Mold Certifications Explained
The first thing that is important to understand is that mold is not regulated by the State of California. Unlike lead and asbestos which are regulated by the state, there is no license that is required to perform mold testing. This creates a paradox of sorts because many people suffer terribly from mold exposure, but the industry is for the most part not being regulated, which allows for scams and unqualified companies to exist within the industry without much recourse for consumers.
Why is NCET's certification "prestigious"?
The "CIE" Certification is prestigious because it is geared specifically towards indoor environmental testing. If one desired to be an expert in mold testing this is the certification they would aspire to earn. In order to earn this certification one must demonstrate an in-depth knowledge of mold related tests and inspections as well as the ability to interpret laboratory data, and create protocols for mold remediation.

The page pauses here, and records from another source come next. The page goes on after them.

First-principles data

Ag2AlSnTe4 (space group I-4) by r2SCAN+rVV10 -> field gradient Vzz (Te) -22.2 ×10²¹ V/m², field gradient's asymmetry (Te) 0.83
Cu5La5Ni2 (space group C2/m) by DFT-r2SCAN -> field gradient Vzz (Ni) 5.24 ×10²¹ V/m², field gradient's asymmetry (Ni) 0.40, quadrupole coupling size (Ni) 20.5 MHz, highest NQR line (Ni) 10.5 MHz
C10H14Cl4CoN4 (space group C2/c) by r2SCAN+rVV10 -> field gradient Vzz (Co) 2.54 ×10²¹ V/m², field gradient's asymmetry (Co) 0.71, quadrupole coupling size (Co) 25.8 MHz, highest NQR line (Co) 5.24 MHz
Cr5Rh6Sn (space group Immm) by DFT-r2SCAN -> field gradient Vzz (Sn) 2.57 ×10²¹ V/m², field gradient's asymmetry (Sn) 0.60
AtMnO6Rb (space group P312) by DFT-r2SCAN -> field gradient Vzz (Rb) -6.66 ×10²¹ V/m², field gradient's asymmetry (Rb) 0.00, quadrupole coupling size (Rb) 21.5 MHz, highest NQR line (Rb) 10.7 MHz, field gradient Vzz (Mn) 0.94 ×10²¹ V/m², field gradient's asymmetry (Mn) 0.05
Ga3Ni3Zn (space group Ia-3d) by DFT-r2SCAN -> field gradient Vzz (Ni) 1.69 ×10²¹ V/m², field gradient's asymmetry (Ni) 0.56, quadrupole coupling size (Ni) 6.62 MHz, highest NQR line (Ni) 3.48 MHz, field gradient Vzz (Zn) 8.77 ×10²¹ V/m², field gradient's asymmetry (Zn) 0.00
Fr2NaPuI6 (space group Fm-3m) by r2SCAN+U -> field gradient Vzz (I) 14.1 ×10²¹ V/m², field gradient's asymmetry (I) 0.04, quadrupole coupling size (I) 234 MHz, highest NQR line (I) 70.1 MHz
CuPt4Sn3Sr2 (space group P-4m2) by DFT-r2SCAN -> field gradient Vzz (Sr) 0.90 ×10²¹ V/m², field gradient's asymmetry (Sr) 0.84, quadrupole coupling size (Sr) 6.61 MHz, highest NQR line (Sr) 1.04 MHz, field gradient Vzz (Cu) 0.79 ×10²¹ V/m², field gradient's asymmetry (Cu) 0.00
Hf2Rh3Sc (space group P4/mmm) by DFT-r2SCAN -> field gradient Vzz (Sc) -0.79 ×10²¹ V/m², field gradient's asymmetry (Sc) 0.00, quadrupole coupling size (Sc) 4.23 MHz, highest NQR line (Sc) 0.906 MHz, field gradient Vzz (Hf) -1.33 ×10²¹ V/m², field gradient's asymmetry (Hf) 0.00
Zn2O(SO4) (space group C2/m) by DFT-r2SCAN -> field gradient Vzz (S) -0.97 ×10²¹ V/m², field gradient's asymmetry (S) 0.50, quadrupole coupling size (S) 1.62 MHz, highest NQR line (S) 0.844 MHz
AgTe3Tl (space group C2/c) by r2SCAN+rVV10 -> field gradient Vzz (Tl) -13.0 ×10²¹ V/m², field gradient's asymmetry (Tl) 0.36, field gradient Vzz (Ag) -15.2 ×10²¹ V/m², field gradient's asymmetry (Ag) 0.02
BaSb2Th (space group R-3m) by r2SCAN+rVV10 -> field gradient Vzz (Ba) -2.95 ×10²¹ V/m², field gradient's asymmetry (Ba) 0.00, quadrupole coupling size (Ba) 16.9 MHz, highest NQR line (Ba) 8.43 MHz, field gradient Vzz (Th) 1.96 ×10²¹ V/m², field gradient's asymmetry (Th) 0.00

There are companies who charge substantially more money for their mold tests and/or site visits because they employ Certified Industrial Hygienist's (CIH). The CIH is not geared towards mold testing per se. A CIH is a professional who specializes in work place safety. They deal with lighting issues, carpal tunnel, ergonomics, chemical exposure, work place noise related matters, etc. The CIE is a mold and indoor air quality expert. The CIE certification is regarded as an expert by various lawyers, judges, insurance companies, and doctor's across the USA.
CIE v CIH
What about the other mold testing certifications?
The majority of other certifications are online certifications. Essentially, to earn one these certifications one must pay a required membership fee and take an open book online test. In order to earn the CIE certification one must have a minimum of 2 years field experience, pass a closed book test at a certified testing facility, and fulfill the annual continuing education requirements to maintain the certification.
The other strategy employed by some is to join various organizations and put their logo on their website. These are just membership's, which anyone who is willing to pay can join. NCET is by no means saying that joining industry related organizations is a bad thing. We really just want to educate consumers on what all of the certifications actually mean.